To summarize, the nominal appointment of a central director of intelligence was just about the only substantial achievement. Five initiatives, encompassing “adequate radio spectrum for” police and firemen, “homeland security” funds allocation, “pre-screening” at airports, and “the overall intelligence budget,” were given failing grades. The only A given, not including potential ones upon passage in Congress, went to our fight against “terrorism financing,” though the report notes that “the State Department and Treasury Department are engaged in unhelpful turf battles, and the overall effort lacks leadership.”
The PDP report caps several months of “recommendations” papers: ‘Homeland Security, Emergency Preparedness and Response’ (Part I), ‘Reforming the Institutions of Government’ (Part II), and ‘Foreign Policy, Public Diplomacy, and Nonproliferation’ (Part III).

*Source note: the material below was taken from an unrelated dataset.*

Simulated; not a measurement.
{"formula": "PbNb3S6", "space_group": "P6_3/mcm", "property": "surface energy and work function", "of": {"face": "(1 0 -1 1)", "terminations": ["S, with Pb at 0.09 Å beneath it as cut", "Nb, with S at 0.30 Å, S at 0.51 Å, Nb at 0.80 Å, S at 1.09 Å and S at 1.30 Å beneath it as cut"]}, "method": {"name": "r²SCAN on a slab", "program": "dft", "known_error": "In our r²SCAN tests, work functions were 0.2 eV too low on average and up to 0.7 (37 faces of 16 crystals), and five elements' mean surface energies within 21% of measurement; compounds' are untested."}, "notes": ["The surface stress is rough: in our test on one face of a metal, it went from 0.8 to 1.9 N/m with the mesh and the thickness.", "The cut breaks 9.8 Nb–S (2.48 to 2.50 Å), 8.7 Nb–Nb (3.37 Å) and 4.4 Pb–S (2.93 Å) bonds per nm², for the two new faces together.", "The slab's two sides differ, so its energy and stress are their means, and any pair of numbers is in the order of the terminations.", "The slab is bare and stoichiometric. A learned potential (PET-OMat) chose its cut and starting positions, from which r²SCAN relaxed it, with its middle held. A reconstruction may have been missed, and no other thickness was tried.", "The values leave out spin–orbit coupling."], "caution": "Some of these results are doubtful; see the notes after them.", "values": {"mean_surface_energy_J_per_m2": 1.14, "work_function_eV": [4.5, 4.31], "mean_tensile_surface_stress_averaged_over_directions_N_per_m": 0.4, "outer_atoms_move_out_from_slab_middle_A": [{"S": 0.04}, {"Nb": -0.42}]}, "structure": {"cell": {"a": 5.842, "c": 14.881}, "sites": [["Pb", "2b", 0, 0, 0], ["Nb", "2a", 0, 0, 0.25], ["Nb", "4c", "1/3", "2/3", 0.25], ["S", "12k", 0.3359, 0, 0.1462]], "relaxed_in": "r²SCAN", "starting_structure": "a calculated one from the Materials Project", "slab": {"atoms": 60, "thickness_A": 14.4, "surface_cell": {"a": 5.84, "b": 15.99, "gamma": 79.5}}}, "ground_state": {"method": "r²SCAN", "program": "dft", "energy_above_hull_meV_per_atom": 0, "magnetic_order": "none"}, "notes_on_the_results": {"notes": ["Relaxing moves S atoms by up to 1.8 Å, so the values are of a face that has rearranged, and may no longer end as it was cut.", "Another cut of this face gives 1.16 J/m², as the mean of its two sides."]}, "run_times": {"this_property": ["The learned potential PET-OMat, first guess at the structure, which DFT may not use (20 atoms): 8 s on 4 vCPUs (AMD EPYC).", "The learned potential PET-OMat, screening and relaxations of candidate slabs, 4 runs: from 61 s (at most 112 atoms, 1 face) to 4.1 min (at most 200 atoms, 2 faces) on 16 vCPUs, summing to 9.5 min.", "r²SCAN relaxation in a fixed cell, 4 runs (cell with vacuum): from 54 s (60 atoms, 21 k-points, 6 steps) to 4.5 min (60 atoms, 21 k-points, 7 steps) on 16 vCPUs (Intel Xeon), summing to 11 min.", "r²SCAN single point, 7 runs: from 47 s to 4.2 min (both of those: 60 atoms, 40 k-points, cell with vacuum) on 16 vCPUs (Intel Xeon), summing to 14 min.", "Together these used 9.2 vCPU-hours.", "These runs were for 4 cuts of its faces together."]}}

Whether what went wrong can be placed with “bureaucratic molasses” (George Will’s term) or the PDP’s “turf battles,” or the sort of ‘pork politics’ that directly underlied the failure to fund state anti-terrorism efforts based on “risk and vulnerability,” is not as important as figuring out why we have failed so dramatically and how to remedy it. All the while, our soldiers continue to be ordered to fight a war that does nothing to help our security, and has in fact greatly undermined it. These failures of our government, in what amounts to a colossal dereliction of duty to protect the American people, constitute impeachable offenses. Or, at the very least, a nation-wide referendum in lieu of a Congressional no-confidence vote.

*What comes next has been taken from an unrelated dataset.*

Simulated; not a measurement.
{"formula": "GeH4", "space_group": "P2_12_12_1", "property": "spin–orbit splittings at the band edges", "method": {"name": "r²SCAN with spin–orbit coupling", "program": "dft", "known_error": "In our tests on 11 semiconductors with no atom heavier than tellurium, r²SCAN's split-off energies were typically 5% under the measured ones (in Carrier and Wei, arXiv:cond-mat/0403409), while its gaps are usually too narrow, and its spin splittings have had only one test against measurement (Sakano et al., arXiv:1205.3005)."}, "notes": ["The bands, and so the gap, were made self-consistent with spin–orbit coupling, with no atom moved.", "The remaining notes are on the crystal's structure and ground state.", "In a crystal of molecules, the gap in r²SCAN+rVV10 was typically 35 to 45% narrower than by G₀W₀ in our tests."], "structure": {"cell": {"a": 4.51, "b": 7.151, "c": 7.958}, "sites": [["Ge", "4a", 0.1519, 0.0098, 0.3519], ["H", "4a", 0.0348, 0.5496, 0.3037], ["H", "4a", 0.0445, 0.4255, 0.0123], ["H", "4a", 0.1018, 0.1265, 0.8069], ["H", "4a", 0.2134, 0.8082, 0.9153]], "relaxed_in": "r²SCAN+rVV10", "starting_structure": "a measured one, of the deuterated compound, from the Crystallography Open Database"}, "values": {"r²SCAN_gap_without_the_coupling_eV": 6.47, "r²SCAN_gap_with_the_coupling_eV": 6.44, "valence_top_at": "Γ", "conduction_bottom_at": "Γ", "valence_spin_splitting_meV": 0, "valence_spin_splitting_coefficient_α_eV_Å": "under 0.05", "conduction_spin_splitting_meV": 0, "conduction_spin_splitting_coefficient_α_eV_Å": "under 0.05"}, "ground_state": {"method": "r²SCAN+rVV10", "program": "dft", "energy_above_hull_meV_per_atom": 104, "magnetic_order": "none"}, "notes_on_the_results": {"notes": ["Without the coupling, neither edge is a threefold level that lies clear of the other bands, so no split-off energy is given.", "Spins at the valence edge: the band's two branches lie within 1 meV of each other. Near Γ they have no splitting that is linear in k, or one with a coefficient under 0.05 eV Å. The fit gives about 0.038, which is too small to be resolved here.", "Spins at the conduction edge: the band's two branches lie within 1 meV of each other. Near Γ they have no splitting that is linear in k, or one with a coefficient under 0.05 eV Å.", "The remaining notes are on the crystal's structure and ground state.", "Its volume ends 6% smaller than in the measured structure from which it began. The calculation leaves out thermal and zero-point expansion."]}, "run_times": {"this_property": ["r²SCAN single point, 2 runs (20 atoms): 7 s (54 k-points) and 18 s (144 k-points) on 4 vCPUs (AMD EPYC).", "r²SCAN single point with band energies (20 atoms, 54 k-points, bands at 68 k-points): 8 s on 16 vCPUs (AMD EPYC).", "r²SCAN single point with band energies (20 atoms, 54 k-points, bands at 4 k-points): 9 s on 4 vCPUs (AMD EPYC).", "r²SCAN+SOC single point with band energies (20 atoms, 54 k-points, with a search for the band edges over many further k-points): 28 s on 16 vCPUs (Intel Xeon).", "Together these used 12 vCPU-minutes."]}}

Objections to this idea would center on the charge of politicizing September 11. This is ridiculous. My very point is that no real substantive actions are being taken at the federal level to protect us at the least, much less prevent another attack, while in the name of the atrocities we have been responsible for a host of new ones, with our troops made into worms for Pentagon fishermen. So who is doing the exploiting? It is too late to clear our name; talk is cheap. The best thing for all of us now is as definite a close to the White House’s war as possible in the fastest possible time. That is not immediate withdrawal, as such an option is out of the question because we’ve already fucked up so much. But I’m sick of this talk about “indefinite” deployment, and “enduring” bases. Our soldiers are sick, they’re dying, they’re maimed and brutalized. They want to come home; they deserve the honor our government has denied them.
Our failure has no one point of blame. But one man does preside over the government, and a lot of the responsibility ultimately rests with him. And if that is politicization, or some unfair cheap shot, then the words “democracy” or “republic” might as well be stripped out of public consciousness, burned and forgotten, for it would have meaning no longer.